◆ **TRY IT**:
Spot each line in the records below where the word "bulk" occurs, then copy it.

◆ **EXERCISE INPUT**:
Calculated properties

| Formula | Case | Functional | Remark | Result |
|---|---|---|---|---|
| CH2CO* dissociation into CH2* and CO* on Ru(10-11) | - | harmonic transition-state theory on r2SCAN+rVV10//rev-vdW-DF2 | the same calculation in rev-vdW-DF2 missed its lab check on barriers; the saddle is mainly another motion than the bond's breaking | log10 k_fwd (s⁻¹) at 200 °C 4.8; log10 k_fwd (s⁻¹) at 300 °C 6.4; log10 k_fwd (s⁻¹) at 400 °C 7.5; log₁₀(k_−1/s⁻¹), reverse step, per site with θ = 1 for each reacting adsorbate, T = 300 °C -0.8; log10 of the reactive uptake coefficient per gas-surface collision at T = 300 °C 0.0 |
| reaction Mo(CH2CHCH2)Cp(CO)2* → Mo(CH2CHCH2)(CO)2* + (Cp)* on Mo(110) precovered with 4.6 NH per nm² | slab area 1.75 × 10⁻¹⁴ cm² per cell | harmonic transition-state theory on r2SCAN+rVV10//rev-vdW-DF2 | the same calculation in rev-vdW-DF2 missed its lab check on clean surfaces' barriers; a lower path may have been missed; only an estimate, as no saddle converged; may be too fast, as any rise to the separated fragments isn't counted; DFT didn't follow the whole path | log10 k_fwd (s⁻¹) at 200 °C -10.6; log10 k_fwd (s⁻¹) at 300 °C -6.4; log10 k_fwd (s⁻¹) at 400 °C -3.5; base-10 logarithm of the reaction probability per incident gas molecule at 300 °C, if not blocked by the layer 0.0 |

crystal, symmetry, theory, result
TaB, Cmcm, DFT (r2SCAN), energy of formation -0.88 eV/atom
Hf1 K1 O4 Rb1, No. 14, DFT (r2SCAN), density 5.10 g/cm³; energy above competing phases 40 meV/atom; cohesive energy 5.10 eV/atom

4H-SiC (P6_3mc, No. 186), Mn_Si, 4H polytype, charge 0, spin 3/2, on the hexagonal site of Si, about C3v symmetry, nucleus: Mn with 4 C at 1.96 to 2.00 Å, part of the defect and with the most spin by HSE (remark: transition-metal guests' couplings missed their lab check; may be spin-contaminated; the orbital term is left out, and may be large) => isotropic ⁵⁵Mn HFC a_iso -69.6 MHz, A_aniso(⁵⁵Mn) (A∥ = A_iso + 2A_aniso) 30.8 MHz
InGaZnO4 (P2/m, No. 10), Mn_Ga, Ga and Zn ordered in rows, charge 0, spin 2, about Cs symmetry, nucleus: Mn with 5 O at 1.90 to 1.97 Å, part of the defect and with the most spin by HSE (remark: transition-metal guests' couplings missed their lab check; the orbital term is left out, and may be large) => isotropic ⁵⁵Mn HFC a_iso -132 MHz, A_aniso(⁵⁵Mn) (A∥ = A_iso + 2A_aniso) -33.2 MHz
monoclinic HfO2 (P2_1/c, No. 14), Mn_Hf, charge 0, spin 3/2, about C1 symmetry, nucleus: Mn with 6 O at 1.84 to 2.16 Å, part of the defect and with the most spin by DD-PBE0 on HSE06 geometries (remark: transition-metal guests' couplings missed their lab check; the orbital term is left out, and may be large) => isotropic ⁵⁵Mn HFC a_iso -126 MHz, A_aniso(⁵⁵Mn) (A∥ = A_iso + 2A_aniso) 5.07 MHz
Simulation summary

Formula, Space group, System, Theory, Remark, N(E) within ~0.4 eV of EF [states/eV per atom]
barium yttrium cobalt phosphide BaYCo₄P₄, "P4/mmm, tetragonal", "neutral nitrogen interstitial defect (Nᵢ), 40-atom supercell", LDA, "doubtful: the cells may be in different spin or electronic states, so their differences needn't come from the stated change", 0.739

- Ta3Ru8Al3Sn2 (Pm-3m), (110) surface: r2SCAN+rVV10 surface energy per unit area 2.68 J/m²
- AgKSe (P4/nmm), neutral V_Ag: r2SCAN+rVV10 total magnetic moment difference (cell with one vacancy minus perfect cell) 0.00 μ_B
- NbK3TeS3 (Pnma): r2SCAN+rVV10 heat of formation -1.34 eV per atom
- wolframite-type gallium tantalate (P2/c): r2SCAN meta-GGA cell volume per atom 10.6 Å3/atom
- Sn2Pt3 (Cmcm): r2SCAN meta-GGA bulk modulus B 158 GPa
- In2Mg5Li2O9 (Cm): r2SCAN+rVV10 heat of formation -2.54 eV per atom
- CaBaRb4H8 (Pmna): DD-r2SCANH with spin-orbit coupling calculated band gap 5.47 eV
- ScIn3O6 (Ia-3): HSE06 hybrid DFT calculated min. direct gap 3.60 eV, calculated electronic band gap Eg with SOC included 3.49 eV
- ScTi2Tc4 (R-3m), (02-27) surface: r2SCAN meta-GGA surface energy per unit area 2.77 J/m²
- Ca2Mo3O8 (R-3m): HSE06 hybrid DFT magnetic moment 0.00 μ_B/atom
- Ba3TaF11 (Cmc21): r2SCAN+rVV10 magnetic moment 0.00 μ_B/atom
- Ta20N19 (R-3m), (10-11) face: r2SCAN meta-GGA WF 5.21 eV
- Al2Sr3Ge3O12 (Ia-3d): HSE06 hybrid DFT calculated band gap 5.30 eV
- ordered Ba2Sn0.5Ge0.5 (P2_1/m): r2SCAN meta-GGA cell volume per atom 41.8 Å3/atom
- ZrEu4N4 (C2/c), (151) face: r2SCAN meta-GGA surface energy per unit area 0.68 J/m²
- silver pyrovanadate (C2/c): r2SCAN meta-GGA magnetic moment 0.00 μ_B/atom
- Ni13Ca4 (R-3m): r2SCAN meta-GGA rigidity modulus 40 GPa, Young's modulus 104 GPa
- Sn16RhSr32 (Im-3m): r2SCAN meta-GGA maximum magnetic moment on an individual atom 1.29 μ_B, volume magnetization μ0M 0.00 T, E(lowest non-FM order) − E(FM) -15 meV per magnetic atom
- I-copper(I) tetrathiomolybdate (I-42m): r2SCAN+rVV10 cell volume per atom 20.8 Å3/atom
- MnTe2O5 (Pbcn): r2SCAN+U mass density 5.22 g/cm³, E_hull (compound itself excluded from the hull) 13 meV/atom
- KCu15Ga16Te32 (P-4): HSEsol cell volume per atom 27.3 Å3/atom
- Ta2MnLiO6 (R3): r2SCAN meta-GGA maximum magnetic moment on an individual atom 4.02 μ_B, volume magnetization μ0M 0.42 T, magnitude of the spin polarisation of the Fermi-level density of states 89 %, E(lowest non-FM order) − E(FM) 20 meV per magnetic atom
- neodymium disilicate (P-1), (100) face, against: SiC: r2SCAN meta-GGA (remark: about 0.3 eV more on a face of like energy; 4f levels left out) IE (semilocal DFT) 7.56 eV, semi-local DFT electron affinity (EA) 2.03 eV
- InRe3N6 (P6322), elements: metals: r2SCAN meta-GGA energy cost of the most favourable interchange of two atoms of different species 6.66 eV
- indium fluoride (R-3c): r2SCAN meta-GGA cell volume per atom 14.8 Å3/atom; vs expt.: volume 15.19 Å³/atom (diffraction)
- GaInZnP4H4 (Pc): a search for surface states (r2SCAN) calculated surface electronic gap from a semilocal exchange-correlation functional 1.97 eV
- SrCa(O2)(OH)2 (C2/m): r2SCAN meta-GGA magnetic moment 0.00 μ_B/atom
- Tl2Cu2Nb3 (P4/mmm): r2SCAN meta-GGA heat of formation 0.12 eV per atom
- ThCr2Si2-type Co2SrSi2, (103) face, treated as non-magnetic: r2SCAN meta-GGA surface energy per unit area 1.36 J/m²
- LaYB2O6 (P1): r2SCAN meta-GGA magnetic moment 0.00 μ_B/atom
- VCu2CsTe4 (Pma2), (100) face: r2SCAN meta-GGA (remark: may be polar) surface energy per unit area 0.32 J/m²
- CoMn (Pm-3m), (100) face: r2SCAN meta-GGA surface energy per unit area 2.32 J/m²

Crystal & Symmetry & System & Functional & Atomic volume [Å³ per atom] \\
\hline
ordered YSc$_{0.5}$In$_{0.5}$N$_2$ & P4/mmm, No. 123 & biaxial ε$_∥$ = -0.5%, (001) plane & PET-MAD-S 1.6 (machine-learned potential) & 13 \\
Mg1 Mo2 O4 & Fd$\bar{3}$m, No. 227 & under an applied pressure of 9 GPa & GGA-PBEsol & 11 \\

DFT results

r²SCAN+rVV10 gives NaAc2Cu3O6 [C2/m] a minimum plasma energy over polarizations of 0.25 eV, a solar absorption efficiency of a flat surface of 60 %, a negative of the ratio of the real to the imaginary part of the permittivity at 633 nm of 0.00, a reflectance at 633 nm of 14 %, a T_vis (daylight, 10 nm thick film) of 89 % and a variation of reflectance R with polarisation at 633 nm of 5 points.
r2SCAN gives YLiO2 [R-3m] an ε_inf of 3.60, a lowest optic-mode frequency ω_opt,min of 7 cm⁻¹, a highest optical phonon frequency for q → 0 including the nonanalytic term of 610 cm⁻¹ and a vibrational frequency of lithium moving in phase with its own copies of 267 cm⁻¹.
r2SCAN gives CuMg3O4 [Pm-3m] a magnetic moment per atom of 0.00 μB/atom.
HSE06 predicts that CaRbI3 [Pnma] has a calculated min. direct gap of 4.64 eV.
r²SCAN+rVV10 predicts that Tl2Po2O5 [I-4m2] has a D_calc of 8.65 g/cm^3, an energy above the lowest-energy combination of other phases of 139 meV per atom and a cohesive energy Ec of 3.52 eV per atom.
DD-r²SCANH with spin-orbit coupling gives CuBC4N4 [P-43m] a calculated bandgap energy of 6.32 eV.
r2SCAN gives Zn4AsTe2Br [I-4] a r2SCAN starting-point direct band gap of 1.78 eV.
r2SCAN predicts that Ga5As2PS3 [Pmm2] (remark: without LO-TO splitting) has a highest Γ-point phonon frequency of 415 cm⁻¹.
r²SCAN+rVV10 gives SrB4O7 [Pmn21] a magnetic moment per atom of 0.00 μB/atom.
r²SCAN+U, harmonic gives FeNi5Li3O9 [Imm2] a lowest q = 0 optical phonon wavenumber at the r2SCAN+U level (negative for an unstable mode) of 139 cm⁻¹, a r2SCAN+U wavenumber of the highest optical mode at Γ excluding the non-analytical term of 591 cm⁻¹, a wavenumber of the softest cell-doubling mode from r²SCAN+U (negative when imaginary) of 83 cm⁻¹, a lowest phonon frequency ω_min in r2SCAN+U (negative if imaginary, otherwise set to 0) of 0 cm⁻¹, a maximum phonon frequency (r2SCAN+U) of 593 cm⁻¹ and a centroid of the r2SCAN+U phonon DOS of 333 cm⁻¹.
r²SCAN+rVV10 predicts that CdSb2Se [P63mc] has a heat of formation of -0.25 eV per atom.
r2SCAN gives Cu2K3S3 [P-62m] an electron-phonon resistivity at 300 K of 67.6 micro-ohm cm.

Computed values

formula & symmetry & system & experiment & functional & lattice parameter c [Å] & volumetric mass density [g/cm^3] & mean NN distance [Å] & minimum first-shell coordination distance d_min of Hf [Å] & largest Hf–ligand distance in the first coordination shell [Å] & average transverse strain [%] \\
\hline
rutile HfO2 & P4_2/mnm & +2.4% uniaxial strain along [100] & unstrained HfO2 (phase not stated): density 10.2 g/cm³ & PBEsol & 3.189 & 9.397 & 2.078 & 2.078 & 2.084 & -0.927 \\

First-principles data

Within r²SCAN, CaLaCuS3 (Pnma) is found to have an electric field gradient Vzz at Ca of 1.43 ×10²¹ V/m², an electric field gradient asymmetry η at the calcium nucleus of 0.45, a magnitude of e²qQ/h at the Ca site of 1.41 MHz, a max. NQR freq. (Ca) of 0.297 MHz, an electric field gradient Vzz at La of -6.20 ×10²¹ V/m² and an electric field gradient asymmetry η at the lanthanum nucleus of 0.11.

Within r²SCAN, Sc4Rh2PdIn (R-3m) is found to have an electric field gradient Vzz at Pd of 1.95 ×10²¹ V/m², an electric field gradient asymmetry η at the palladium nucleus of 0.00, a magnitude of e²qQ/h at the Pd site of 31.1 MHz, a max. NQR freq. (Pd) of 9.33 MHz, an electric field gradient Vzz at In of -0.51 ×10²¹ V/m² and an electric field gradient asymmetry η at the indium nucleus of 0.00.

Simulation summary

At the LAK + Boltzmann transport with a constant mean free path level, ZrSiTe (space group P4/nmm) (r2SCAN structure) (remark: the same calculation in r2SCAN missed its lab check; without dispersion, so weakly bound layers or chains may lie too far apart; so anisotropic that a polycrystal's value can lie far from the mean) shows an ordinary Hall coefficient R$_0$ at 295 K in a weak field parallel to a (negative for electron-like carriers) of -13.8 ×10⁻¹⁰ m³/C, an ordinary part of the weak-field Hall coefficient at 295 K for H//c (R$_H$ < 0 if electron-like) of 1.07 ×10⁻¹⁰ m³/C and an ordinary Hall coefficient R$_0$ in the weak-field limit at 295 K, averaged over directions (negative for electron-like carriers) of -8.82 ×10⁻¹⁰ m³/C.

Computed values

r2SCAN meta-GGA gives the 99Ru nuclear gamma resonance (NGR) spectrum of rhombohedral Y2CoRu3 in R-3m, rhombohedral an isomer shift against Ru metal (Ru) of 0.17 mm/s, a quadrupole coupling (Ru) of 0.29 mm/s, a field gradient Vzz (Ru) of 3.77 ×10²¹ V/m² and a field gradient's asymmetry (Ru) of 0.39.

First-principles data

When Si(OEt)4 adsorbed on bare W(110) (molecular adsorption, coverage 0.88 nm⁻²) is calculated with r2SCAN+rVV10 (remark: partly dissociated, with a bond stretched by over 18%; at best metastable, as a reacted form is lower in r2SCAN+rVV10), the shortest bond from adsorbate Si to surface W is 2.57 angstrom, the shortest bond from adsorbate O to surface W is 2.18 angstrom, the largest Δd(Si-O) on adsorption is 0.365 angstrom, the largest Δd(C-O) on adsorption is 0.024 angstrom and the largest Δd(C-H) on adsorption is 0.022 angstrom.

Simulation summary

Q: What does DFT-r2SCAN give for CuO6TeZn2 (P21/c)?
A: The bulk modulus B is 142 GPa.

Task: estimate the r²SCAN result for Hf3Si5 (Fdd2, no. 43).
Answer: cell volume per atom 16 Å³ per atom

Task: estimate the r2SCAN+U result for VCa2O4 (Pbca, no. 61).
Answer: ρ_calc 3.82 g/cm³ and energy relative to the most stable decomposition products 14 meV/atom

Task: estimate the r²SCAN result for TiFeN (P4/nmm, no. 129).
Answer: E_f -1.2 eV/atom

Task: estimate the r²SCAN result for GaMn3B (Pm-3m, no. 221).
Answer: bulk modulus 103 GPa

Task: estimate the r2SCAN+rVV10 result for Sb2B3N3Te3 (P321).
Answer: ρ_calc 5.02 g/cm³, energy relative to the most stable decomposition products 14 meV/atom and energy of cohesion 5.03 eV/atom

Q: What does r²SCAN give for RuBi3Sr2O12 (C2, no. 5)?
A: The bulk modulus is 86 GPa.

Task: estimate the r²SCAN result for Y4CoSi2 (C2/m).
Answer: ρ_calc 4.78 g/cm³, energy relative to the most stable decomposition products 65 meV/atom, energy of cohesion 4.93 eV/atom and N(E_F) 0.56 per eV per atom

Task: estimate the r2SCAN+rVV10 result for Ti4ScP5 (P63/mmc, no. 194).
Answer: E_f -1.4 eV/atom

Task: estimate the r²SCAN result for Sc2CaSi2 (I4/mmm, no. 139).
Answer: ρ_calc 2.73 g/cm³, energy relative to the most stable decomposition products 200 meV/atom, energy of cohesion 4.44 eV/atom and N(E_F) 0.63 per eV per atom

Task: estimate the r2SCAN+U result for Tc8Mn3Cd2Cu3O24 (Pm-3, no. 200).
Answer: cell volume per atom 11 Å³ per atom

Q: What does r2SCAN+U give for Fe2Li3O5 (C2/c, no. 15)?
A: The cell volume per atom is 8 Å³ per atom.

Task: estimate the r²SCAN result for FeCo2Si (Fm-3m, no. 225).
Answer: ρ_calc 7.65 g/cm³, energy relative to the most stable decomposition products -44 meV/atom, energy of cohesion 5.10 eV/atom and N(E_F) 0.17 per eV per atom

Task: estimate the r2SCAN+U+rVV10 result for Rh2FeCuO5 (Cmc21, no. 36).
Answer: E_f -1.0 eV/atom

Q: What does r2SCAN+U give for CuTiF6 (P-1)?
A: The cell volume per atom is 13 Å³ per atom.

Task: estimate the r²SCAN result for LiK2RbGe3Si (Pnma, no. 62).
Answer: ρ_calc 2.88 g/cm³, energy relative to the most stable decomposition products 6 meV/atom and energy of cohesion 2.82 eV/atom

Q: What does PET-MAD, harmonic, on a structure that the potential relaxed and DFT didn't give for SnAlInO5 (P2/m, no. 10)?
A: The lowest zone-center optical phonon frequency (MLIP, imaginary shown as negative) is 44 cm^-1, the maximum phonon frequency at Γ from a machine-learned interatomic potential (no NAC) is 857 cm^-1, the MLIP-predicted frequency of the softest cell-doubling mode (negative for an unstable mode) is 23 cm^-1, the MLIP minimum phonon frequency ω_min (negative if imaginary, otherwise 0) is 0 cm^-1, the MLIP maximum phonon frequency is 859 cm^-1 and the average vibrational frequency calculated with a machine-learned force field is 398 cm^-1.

◆ **THE ANSWER**:
- Sn2Pt3 (Cmcm): r2SCAN meta-GGA bulk modulus B 158 GPa
A: The bulk modulus B is 142 GPa.
Answer: bulk modulus 103 GPa
A: The bulk modulus is 86 GPa.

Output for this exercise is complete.